• Exercise requirements:
After reading the data below, copy out every line that contains the word "distance".

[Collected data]
RPBE on r2SCAN+rVV10 geometries run on short-circuited Mo(110)/Hf0.5Zr0.5O2(001)/Mo(110) capacitor with a polar Pca2_1 film, 8 cation planes thick, ordered alloy, bcc Mo strained to fit the film, abrupt single-domain model, polarization counted from cubic fluorite, polarized from bottom to top, with one O vacancy between cation planes 3 and 4 from the bottom, on a site that is threefold in the bulk, one per 79 Å², neutral cell (remark: not checked against measurements; the defect is spread over several sites; includes a change in the film far from the defect) finished: vacancy creation energy referred to O2 at 0 K, with no correction = 5.15 eV
PBEsol with a finer k-mesh on r2SCAN+rVV10 geometries run on MFM capacitor at V = 0 (film: Pca21 Hf0.5Zr0.5O2 (001), both electrodes: TiN (111) with Ti termination), 8 cation planes thick, ordered alloy, rock-salt TiN strained to fit the film, abrupt single-domain model, polarization counted from cubic fluorite, polarized from bottom to top, with one O vacancy between cation planes 6 and 7 from the bottom, on a site that is threefold in the bulk, one per 79 Å², neutral cell (remark: not checked against measurements; the film became distorted at an interface) finished: vacancy creation energy referred to O2 at 0 K, with no correction = 6.03 eV
r2SCAN+rVV10 run on a shorted capacitor of polar (Pca21) Hf0.5Zr0.5O2 (001) between Rh(110) electrodes, 8 cation planes thick, ordered alloy, fcc Rh strained to fit the film, abrupt single-domain model, polarization counted from cubic fluorite, polarized from bottom to top, with one O vacancy in the outermost layer at the bottom interface, one per 79 Å², neutral cell (remark: not checked against measurements) finished: vacancy creation energy referred to O2 at 0 K, with no correction = 3.60 eV, defect-induced Bader electron gain of the bottom electrode's own atoms = 0.83, defect-induced Bader electron gain of the top electrode's own atoms = 0.05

Calculated properties

film of Ag(001) on rutile-structured TiO2(110)
functional: r2SCAN+rVV10
equilibrium interfacial distance d0: 1.89 Å

film of Al(111) on NaF(110)
functional: r2SCAN+rVV10
equilibrium interfacial distance d0: 2.39 Å

film of Ru(0001) on AlF3(10−10)
functional: r2SCAN+rVV10
equilibrium interfacial distance d0: 2.98 Å

film of CuPd(110) on SrO-terminated SrTiO3(001)
functional: r2SCAN+rVV10
equilibrium interfacial distance d0: 2.39 Å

{"compound": "SrMg2Ag9", "space_group": "R-3m", "method": "DFT (r2SCAN)", "ρλ along the worst axis [×10⁻¹⁶ Ω m²]": 18.0}
{"compound": "Pd4Sb (palladium antimonide)", "space_group": "I4/m, tetragonal", "method": "DFT (r2SCAN)", "ρλ along the worst axis [×10⁻¹⁶ Ω m²]": 10.5}
{"compound": "La5Pt2Al3", "space_group": "Cmcm", "method": "DFT (r2SCAN)", "ρλ along the worst axis [×10⁻¹⁶ Ω m²]": 34.2}
{"compound": "intermetallic TaRh2Cu", "space_group": "P4/mmm, tetragonal", "method": "DFT (r2SCAN)", "ρλ along the worst axis [×10⁻¹⁶ Ω m²]": 33.6}
{"compound": "intermetallic La2Mg6Ag", "space_group": "C2/m, monoclinic", "method": "DFT (r2SCAN)", "ρλ along the worst axis [×10⁻¹⁶ Ω m²]": 36.5}
{"compound": "Y3Ni4B4N3", "space_group": "I4/mmm", "method": "DFT (r2SCAN)", "ρλ along the worst axis [×10⁻¹⁶ Ω m²]": 15.7}
{"compound": "intermetallic Ni3CuGa2", "space_group": "P-3m1, trigonal", "method": "DFT (r2SCAN)", "ρλ along the worst axis [×10⁻¹⁶ Ω m²]": 10.4}
{"compound": "intermetallic Pt6Cu5", "space_group": "P1, triclinic", "method": "DFT (r2SCAN)", "ρλ along the worst axis [×10⁻¹⁶ Ω m²]": 20.9}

First-principles data

formula, space group, case, theory, result, experiment
SrNb2Se4, P212121, (010) surface, DFT (r2SCAN), specific surface energy 0.75 J m-2, -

• Solution to this task:
equilibrium interfacial distance d0: 1.89 Å
equilibrium interfacial distance d0: 2.39 Å
equilibrium interfacial distance d0: 2.98 Å
equilibrium interfacial distance d0: 2.39 Å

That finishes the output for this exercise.